2. I installed the gnulib byteswap module into the cpuminer directory and updated build scripts as necessary.
3. When configuring, I had to use both "-arch x86_64" in CFLAGS and the '--build=x86_64-apple-darwin10.7.0' flag, since it seems to detect that my kernel is 32 bit rather than that my processor is 64 bit.
4. To assemble sha256_xmm_amd64.asm, I set "-f macho64" in the Makefile (todo: integrate this into configure)
5. To fix the assembly failures, I applied the patch here: <https://gist.github.com/971291>.

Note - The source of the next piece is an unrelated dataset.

SmCuGe (space group P4/nmm, #129) | N12 (remark: not the ground state) | density of electronic states g(E) within roughly 0.2 eV on either side of the Fermi level 2.256 states/eV per atom | spin polarisation in the vicinity of the Fermi level 80.40 % | maximum site-projected spin moment 5.479 μB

When a (100)-oriented surface of Ag2SrSbAs (space group P4/nmm, No. 129) (11.5 Å thick film) is calculated with MS1 (remark: doubtful: it includes the strain energy of another functional's geometry), the surface energy is 0.64 J/m². We ran r2SCAN+SOC on a (110)-oriented surface of Sn4Sr (space group Cmcm, No. 63) (18.3 Å thick film) (remark: doubtful: it includes the strain energy of another functional's geometry) and found that its surface energy is 0.46 J/m². When a neutral vacancy on the Br sublattice (V_Br) (site 3 of 4) in MoBr3 (space group Pmmn, No. 59) (32-atom host supercell) is calculated with r2SCAN+rVV10, the net spin moment of the cell is 0.993 μB and the largest spin moment on one atom is 2.217 μB. We ran BEEF-vdW on RuTa2ZrBa4O12 (space group R-3m, No. 166) and found that its electron effective mass is 0.97 electron masses. We ran PET-OMat-S (machine-learned potential) on Hf2ZrVMn2Si4 (space group Cm) and found that its shear modulus (Hill average) is 88.71 GPa, its Young's modulus (Hill average) is 224.6 GPa, its highest zone-centre vibration of the computed cell is 480.9 cm⁻¹, its energy of mixing from HfZrMnSi2 and HfVMnSi2 in the C2/m structure is 13.93 meV/atom, its Poisson's ratio (Hill average) is 0.266 and its longitudinal speed of sound in a polycrystal is 5.976 km/s. When Cl substituting for Te (site 1 of 2) in Sc8Bi3AsTe4 (space group R-3m) (1 in 8) is calculated with r²SCAN, the substitution energy is -0.08 eV. We ran OFR2 on AlInPt4Y2 (space group P-3m1, No. 164) (remark: doubtful: it includes the strain energy of another functional's geometry) and found that its formation energy is -1.09 eV per atom. We ran GGA-PBEsol on a thin (100)-oriented layer of IrPTe (~10 Å thick, indexed on the ordered crystal's axes, outermost Te replaced by Se) and found that its mean distance to the nearest neighbour is 2.340 Å, its height between the outermost atoms is 7.771 Å and its distance from a replaced site to the nearest atom of the rest of the film is 2.351 Å. When a (001)-oriented surface of Pd4Cr (space group I4/m, No. 87) (7.7 Å thick film) is calculated with r2SCAN+rVV10 (remark: not the ground state), the density of states within about 0.2 eV of the Fermi level is 1.070 states/eV per atom, the spin polarisation near the Fermi level is 63.68 % and the largest spin moment on one atom is 3.772 μB. We ran BEEF-vdW on a (010)-oriented surface of Fe2CoSe4 (space group C2/m, No. 12) (3.5 Å thick film) (remark: doubtful) and found that its magnetic moment is 0.38 μB per atom. When Sb incorporated on the Ge sublattice (Sb_Ge) in stannite ZnCu2GeSe4 (space group I-42m, No. 121) (1/4 substitution) is calculated with r²SCAN, the lattice constant a is 5.622 Å, the lattice constant c is 11.27 Å, the mean distance from the doped site to its 4 nearest neighbours is 2.659 Å and the change in volume per atom is 2.252 %. We ran rSCAN on a neutral interstitial Li atom (Li_i) in ZrSrTeO6 (space group P312, No. 149) (27-atom host supercell) and found that its theoretical widest gap near the Fermi level is 3.119 eV and its theoretical gap between filled and empty levels is 0.000 eV. When the (001) surface of AlVO4 (space group C2/m) (18.1 Å film) is calculated with BEEF-vdW (remark: doubtful: it includes the strain energy of another functional's geometry), the surface energy is 0.36 J/m². When a neutral vacancy on the Fe sublattice (V_Fe) in Al3Fe2Ca (space group Cmcm, No. 63) (24-atom host supercell) is calculated with SOGGA, the density of states within about 0.4 eV of the Fermi level is 0.766 states/eV per atom, the spin polarisation near the Fermi level is -23.79 %, the net spin moment of the cell is 9.429 μB and the largest spin moment on one atom is 1.581 μB. We ran LDA on Zn3MgSeTe3 (space group Pmm2, No. 25) and found that its electron effective mass is 0.10 electron masses. When CdK2GeSe4 (space group I-42m, No. 121) is calculated with mTASK, the theoretical band gap is 3.12 eV.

It fixes the 32-bit offset by using another register to hold the current target, which is then used directly and updated as necessary. This adds one extra line of assembly (I'm not sufficiently familiar with x86_64 assembly to know whether or not it actually adds an extra _instruction_, but it probably does) to the main loop as well as a push and a pop to save and restore the values of the register I used (r8). The assembly already uses r10 without doing a save and restore, but I'm not sure how to check that r8 is unused, so this might be unnecessary. It also fixes a problem where my gcc apparently adds leading underscores to all of the names.
This is the least clean section because it probably breaks the build on Linux. Nobody said assembly was supposed to be portable...